EXERCISES TO COMPLETE
1 - In one or two sentences, please explain why Sang-woo steals his grandmother's hairpin, according to the review of "The Way Home".
2 - Which actor plays Grandmother in the film, as stated in the review of "The Way Home"?

TEXT

The Way Home
The Way Home
by Eric D. Snider
Released: November 15, 2002
There are two stars in the South Korean film "The Way Home," neither of whom has acted in movies before but both of whom have screen presence that belies their experience.
First is Seung-ho Yu, who plays 7-year-old Sang-woo, who is possibly the world's worst child. Whiny and undisciplined, he exasperates his destitute mother (Hyo-hee Dong), who leaves him with his grandmother -- whom he has never met -- while she searches for work.
Eul-boon Kim is the other lead, and she has said that, prior to filming "The Way Home," she had never even SEEN a movie. She plays Grandmother, comically stooped over and incapable of speech. She is not mentally disabled, but she is surely simple-minded. Her grandson, who has respect for no one and nothing, treats her with derision. While she labors to carry water to the hillside shack they share in a remote village, he plays video games. When the batteries wear out, he steals her hairpin while she sleeps and attempts to trade it for fresh ones.
Grandmother's reaction to Sang-woo intrigues me. Many films -- American films, in particular -- would give her a steely determination at winning Sang-woo over, improving him, earning his love. She would stay strong until the climax of the film, when she would throw her hands in the air and give up -- at which point he would finally see the light and end his reign of brattiness.

GIVEN INFORMATION
Computed values

Compound	Space group	System	Method	Remark	Result	experiment
Nb2VSi2 (niobium vanadium silicide)	No. 127	neutral vacancy on the Nb sublattice, pure-element reservoirs, 30-atom supercell	r²SCAN	-	defect formation enthalpy ΔH_f 2.93 eV	-
TaAs (tantalum arsenide)	No. 194	(11-20) slab, 10.0 Å thick	r²SCAN	-	WF 4.42 eV	-
Sc5AlN6 (scandium aluminum nitride)	No. 47	neutral vacancy on the Sc sublattice (site 3 of 3), supercell size: 48 atoms	HSE	doubtful: the moment doesn't fit the electron count, so bands are partly filled on this k-mesh	theoretical maximum gap around the Fermi energy 1.279 eV; theoretical energy gap between occupied and unoccupied states 0.000 eV; total spin magnetic moment of the cell 0.750 Bohr magnetons; largest atomic spin magnetic moment 0.267 Bohr magnetons	-
tetragonal InTe	No. 140	P incorporated on the Te sublattice, on 1 of 16 sublattice sites	r²SCAN	-	substitutional energy 1.25 eV	-
Pt3Ni5	Cmmm	-	r²SCAN	-	lattice parameter a 7.201 angstrom; lattice constant b 7.465 angstrom; c 3.734 angstrom	-
Zr2NbTe6 (zirconium niobium telluride)	No. 12	isolated sheet, 1L	LDA	doubtful: it includes the strain energy of another functional's geometry	formation energy per atom -0.62 eV atom⁻¹	-
ZnSe (zinc selenide)	No. 5	-	GW (G0W0 from r²SCAN)	-	theoretical bandgap 1.76 eV	ZnSe (sphalerite, F-43m): band gap = 2.58 eV (at Γ)
Hf-Ti-Al compound HfTi3Al2	No. 164	-	LDA	-	formation energy per atom -0.32 eV atom⁻¹	-
AuAsTe4	No. 12	-	r²SCAN	-	formation energy per atom 0.02 eV atom⁻¹	-
RbC3O3	No. 12	-	r²SCAN	-	onset energy of strong light absorption (abs. coeff. 10/μm) 1.269 eV; R(589 nm) 47.36 %; optical constant n at 589 nm 0.873; extinction coefficient at 589 nm 1.768; optical constant n at 193 nm 1.314; extinction coefficient at 193 nm 0.026	-
Ba-Rh-Ir-Sn compound BaRhIrSn2	No. 119	Cs incorporated on the Ba sublattice, on 1 of 5 sublattice sites	PET-OMat-S (machine-learned potential)	-	substitutional energy 1.96 eV	-
AuAg12Sn6	R-3	neutral O interstitial, 38-atom cell	HISS	-	N(E) within ~0.4 eV of E_F 0.258 states/eV per atom	-
(100)-oriented In5P2As3 surface	No. 119	6.4 Å thick	MVS	-	E_vac − E_CBM 4.46 eV	-
Zr5TaSb2 (zirconium tantalum antimonide)	No. 15	neutral Sb-on-Ta antisite defect, pure-element reservoirs, 32-atom supercell	r²SCAN+SOC	doubtful: it includes the strain energy of another functional's geometry	defect formation enthalpy ΔH_f -2.00 eV	-
BaSrPt8B2 (barium strontium platinum boride)	No. 191	neutral Ba interstitial, supercell size: 36 atoms	AM05	doubtful: a label or description may not fit the structure that was computed	N(E) within ~0.4 eV of E_F 0.467 states/eV per atom	-
K2NaLiPbO4	No. 8	-	GGA-PBEsol	-	formation energy per atom -1.35 eV atom⁻¹	-
W2C	Pbcn	Si substituting for C, 1 in 8	LDA	-	N(E) within ~0.4 eV of E_F 0.510 states/eV per atom	-
Ta2Se3 (tantalum selenide)	No. 11	(010) slab, 5.0 Å thick	r²SCAN	-	specific surface energy 0.71 J/m²	-
CeGaO3	R-3c	-	MVS	-	largest atomic spin magnetic moment 1.099 Bohr magnetons	-
RbCdGeAs2	No. 2	neutral vacancy on the As sublattice (site 4 of 4), supercell size: 40 atoms	AM05	doubtful	theoretical maximum gap around the Fermi energy 0.401 eV	-
V2Se (vanadium selenide)	No. 129	isolated sheet, 1L	HISS+SOC	-	N(E) within ~0.2 eV of E_F 0.446 states/eV per atom	-
VFeCoGa	F-43m	neutral Co vacancy, 32-atom cell	r²SCAN	doubtful	mean outward NN displacement Δr around the defect -0.082 angstrom; displacement d_max of the most displaced host atom 0.100 angstrom	-
MgO (magnesium oxide)	No. 225	-	HSE	-	lattice parameter a 4.199 angstrom	a = 4.2 Å (fcc)
Cs3IrF6 (cesium iridium fluoride)	No. 12	neutral interstitial O atom, pure-element reservoirs, 30-atom supercell	GGA-PBEsol	-	defect formation enthalpy ΔH_f -0.73 eV	-
Sc-Ru-Pt compound Sc3RuPt2	No. 123	(110) slab, 7.0 Å thick	HSE	-	WF 3.91 eV	-
Y3Ag2In	P4/mmm	(101) surface, 13.7 Å film	HSE	-	WF 3.38 eV	-
Fe8Si (iron silicide)	No. 139	-	HISS	-	magnetization M 2.45 μ_B/atom	-
(11-20)-oriented BaZnOS surface	No. 156	6.0 Å thick	r²SCAN	-	specific surface energy 0.52 J/m²	-
Zr-Ti-In compound Zr4TiIn3	No. 139	-	HSE03	-	theoretical bandgap 0.00 eV	-
Hf2PtS4Se2	No. 156	neutral Se-on-S antisite defect (site 1 of 4), pure-element reservoirs, 36-atom supercell	LAK	doubtful: it includes the strain energy of another functional's geometry	defect formation enthalpy ΔH_f 0.68 eV	-
(010)-oriented PbN3Br surface	No. 62	4.2 Å thick	r²SCAN+rVV10	-	theoretical bandgap 3.38 eV	-
(100)-oriented La2ScTe2S2 surface	No. 139	11.9 Å thick	GGA-PBEsol	-	WF 3.23 eV	-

LIST OF ANSWERS
1 - The batteries for his video games have worn out. He takes the hairpin while she sleeps so that he can attempt to trade it for fresh ones.

2 - Eul-boon Kim.